Slava Solonitsyn: The Founder Replacing Construction with Robots
Slava Solonitsyn quit the $100-million 3D printing game to build robots that will replace half the construction workforce.
His first company, Mighty Buildings, raised over $100 million and delivered more than 50 3D-printed homes. It worked. It scaled. It had a future. But Solonitsyn saw something bigger: the construction industry moves at 1% innovation while manufacturing evolved at 100x speed. The gap was too wide to ignore.
In 2025, he co-founded Buildroid with a specific obsession: robots are too slow and too expensive because they're built without understanding the actual job. Most roboticists design robots in isolation, then try to force them onto construction sites. Buildroid inverts this. The platform starts with Building Information Models and digital twins powered by Nvidia Omniverse. Robots are trained in simulation first, deployed second. The company's first block-laying robot is already being piloted on live job sites in the UAE, moving 10x faster than previous attempts.

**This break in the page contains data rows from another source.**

Simulation summary

Task: estimate the SCAN result for hexagonal CaCo5 [P6/mmm].
Answer: density of states within about 0.2 eV of the Fermi level 0.790 states/eV per atom, spin polarisation near the Fermi level -72.98 % and largest spin moment on one atom 1.864 μB

Q: What does HSE give for tetragonal silicon ditelluride [I4/mcm] (P = 3 GPa)?
A: The density of states within about 0.2 eV of the Fermi level is 0.217 states/eV per atom.

Task: estimate the GGA-PBEsol result for tetragonal Co5Ni2 [I4/mmm] (P = 2 GPa).
Answer: density of states within about 0.2 eV of the Fermi level 1.079 states/eV per atom and spin polarisation near the Fermi level -72.04 %

Q: What does r²SCAN give for GdMnSi [P4/nmm] (-0.5% biaxial strain in the (100) plane)?
A: The density of states within about 0.2 eV of the Fermi level is 0.601 states/eV per atom, the spin polarisation near the Fermi level is -26.93 % and the largest spin moment on one atom is 6.931 μB.

Task: estimate the vdW-DF2 result for trigonal Ta2MoS2Se4 [P3m1].
Answer: density of states within about 0.2 eV of the Fermi level 0.635 states/eV per atom

Task: estimate the r²SCAN result for tetragonal Cu2SiS4 [I-42m].
Answer: density of states within about 0.2 eV of the Fermi level 0.851 states/eV per atom

Q: What does LDA give for orthorhombic scandium disilicide [Cmcm]?
A: The density of states within about 0.2 eV of the Fermi level is 0.361 states/eV per atom.

Task: estimate the LDA result for PdPt2Si4 [R-3m] (-2.4% biaxial strain in the (0001) plane).
Answer: density of states within about 0.2 eV of the Fermi level 0.356 states/eV per atom

Q: What does r²SCAN give for monoclinic V2Au [C2/m] ((100) plane strained biaxially by -0.5%)?
A: The density of states within about 0.2 eV of the Fermi level is 0.943 states/eV per atom, the energy relative to the unstrained cell is 0.562 meV/atom and the mean in-plane stress, positive in tension is -1.184 GPa.

Q: What does HSE give for orthorhombic Ca2PtAu [Amm2] (under uniaxial strain of +2.4% in the [100] direction)?
A: The density of states within about 0.2 eV of the Fermi level is 0.330 states/eV per atom, the mean Fermi velocity is 6.967 10⁵ m/s and the uniaxial stress, positive in tension is 1.532 GPa.

Q: What does GGA-PBEsol give for ε-Ag3Sn ((100) plane strained biaxially by -2%)?
A: The density of states within about 0.2 eV of the Fermi level is 0.261 states/eV per atom, the energy relative to the unstrained cell is 6.033 meV/atom and the mean in-plane stress, positive in tension is -2.813 GPa.

Task: estimate the HSE result for hexagonal VCu3 [P63/mmc] (remark: not the ground state).
Answer: density of states within about 0.2 eV of the Fermi level 0.338 states/eV per atom, spin polarisation near the Fermi level 0.69 %, shear modulus (Hill average) 42.71 GPa, Young's modulus (Hill average) 113.9 GPa, largest spin moment on one atom 2.464 μB and energy relative to the Fm-3m structure -192.4 meV/atom

Q: What does GGA-PBEsol give for tetragonal Ti3Fe4Ga [P4/mmm] (+4.5% biaxial (001) strain at constant perpendicular cell length) (remark: doubtful)?
A: The density of states within about 0.2 eV of the Fermi level is 0.788 states/eV per atom.

Task: estimate the r²SCAN+SOC result for orthorhombic W2Co3PtNi2 [Pmm2].
Answer: density of states within about 0.2 eV of the Fermi level 0.741 states/eV per atom

Task: estimate the BEEF-vdW result for rhombohedral Ag3CuSe2 [R32] ((11-20) plane strained biaxially by -1.5%).
Answer: density of states within about 0.2 eV of the Fermi level 0.065 states/eV per atom, energy relative to the unstrained cell 2.387 meV/atom and mean in-plane stress, positive in tension -1.113 GPa

Task: estimate the LDA result for Co2AsO6 [P-31m].
Answer: density of states within about 0.2 eV of the Fermi level 0.647 states/eV per atom, spin polarisation near the Fermi level -48.02 % and largest spin moment on one atom 0.377 μB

Computed values

crystal & symmetry & case & method & remark & principal ²⁹Si hyperfine value (smallest in size) [MHz] & principal ²⁹Si hyperfine value (middle in size) [MHz] & principal ²⁹Si hyperfine value (largest in size) [MHz] \\
\hline
4H-carborundum & - & interstitial Si, 4H polytype, charge -1, spin 1/2, about C1 symmetry, nucleus: Si with 4 C at 1.83 to 1.90 Å, 2.76 Å from the atom with the most spin & HSE06 & this charge is never the stable one; the isotropic part lacks core polarization & -19.5 & -19.6 & -24.0 \\
diamond cubic Si & Fd-3m & interstitial Ta, charge 0, spin 1/2, about C3v symmetry, nucleus: Si with 4 Si at 2.32 to 2.35 Å, 4.84 Å from the atom with the most spin & HSE06 & sensitive to the k-mesh; the isotropic part lacks core polarization & -51.0 & -51.0 & -64.4 \\
beta-Si3N4 & P63/m & interstitial Si, charge +1, spin 1/2, about S6 symmetry, nucleus: Si with 6 N at 2.51 to 2.53 Å and 6 Si at 2.84 to 2.85 Å, part of the defect and with the most spin & HSE06 & the isotropic part lacks core polarization & -51.0 & 239 & 239 \\
α-quartz silicon(IV) oxide & P3$_{2}$21, No. 154 & B on the Si site, charge +1, spin 1, about C2 symmetry, nucleus: Si with 4 O at 1.60 to 1.63 Å, 3.87 Å from the atom with the most spin, mean of 2 alike & HSE06 & a lower, rearranged state exists; HSE06, which gave the structure, may spread the hole too far; the isotropic part lacks core polarization & 0.88 & 1.28 & 1.32 \\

Simulation summary

formula; space group; system; theory; result
V-Rh compound VRh; P2/m, monoclinic; -; GGA-PBEsol; lowest optical phonon at the zone centre (negative if imaginary) 115.2 cm⁻¹
tantalum aluminum nitride TaAlN; P4/nmm, tetragonal; -; DFT-LDA; volume 13 Å³ per atom
AgH3IN; P21/m, monoclinic; -; GGA-PBEsol; "mean electronic relative permittivity 4.336; long-wavelength refractive index (mean over directions) 2.082"
calcium palladium copper phosphide CaPdCuP2; I-4m2, tetragonal; -; GGA-PBEsol; "elastic constant C33 206.9 GPa; elastic constant C44 70.14 GPa; Drude plasma energy (mean over directions) 4.523 eV; Drude plasma energy (in the basal plane) 4.451 eV; Drude plasma energy (along c) 4.664 eV; resistivity times mean free path, ρλ (mean over directions) 18.36 10⁻¹⁶ Ω m²"
CdHgZn2S4; I-42m; -; GGA-PBEsol; elastic Debye temperature 250.8 K
Ag-Al compound Ag2Al; Cmmm, orthorhombic; -; GGA-PBEsol; density of states within about 0.2 eV of the Fermi level 0.257 states/eV per atom
ordered Mg3Ta0.5Nb0.5N3; Amm2, orthorhombic; -; r2SCAN meta-GGA; volume 13 Å³ per atom
rhodium palladium platinum oxide Rh3Pd2PtO6; C2/m, monoclinic; -; GGA-PBEsol; "longitudinal speed of sound in a polycrystal 5.511 km/s; transverse speed of sound in a polycrystal 2.484 km/s; elastic Debye temperature 366.8 K"
Hf2N2Se; P63/mmc; -; HSE06 hybrid DFT; formation energy -1.8 eV per atom
Ca2H2Te; I4/mmm, tetragonal; -; r2SCAN meta-GGA; formation energy -1.2 eV per atom
ordered Hg0.5Zn0.5Se0.75Te0.25; Cm, monoclinic; on the lattice of Cd2Zn2Se3Te; r2SCAN meta-GGA; "mean distance to the nearest neighbour 2.519 Å; mean distance from the Hg site to its 4 nearest neighbours 2.672 Å"
Br2H4O2Zn; C2/m, monoclinic; -; r2SCAN meta-GGA; calculated smallest direct gap 3.999 eV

The economic logic is clean: Buildroid doesn't charge upfront. It takes a percentage of the net savings it generates. General contractors get faster timelines, lower costs, higher quality. The startup gets paid only when it works. That's conviction.
In November 2025, Buildroid raised $2 million in pre-seed funding led by Tim Draper, the founder of Draper Fisher Jurvetson and backer of Tesla, SpaceX, Skype, and Robinhood. The company launched simultaneously in the UAE and the US, but chose the UAE as its initial testbed. Dubai's construction boom and regulatory openness make it the perfect proving ground. By Q2 2026, Buildroid plans to deploy the first commercial AI-powered robotics teams through partnerships with top general contractors.
Solonitsyn isn't interested in incremental automation. He's building toward a future where the construction industry looks like manufacturing did after the industrial revolution. Slow industries get disrupted by people with zero patience for slowness.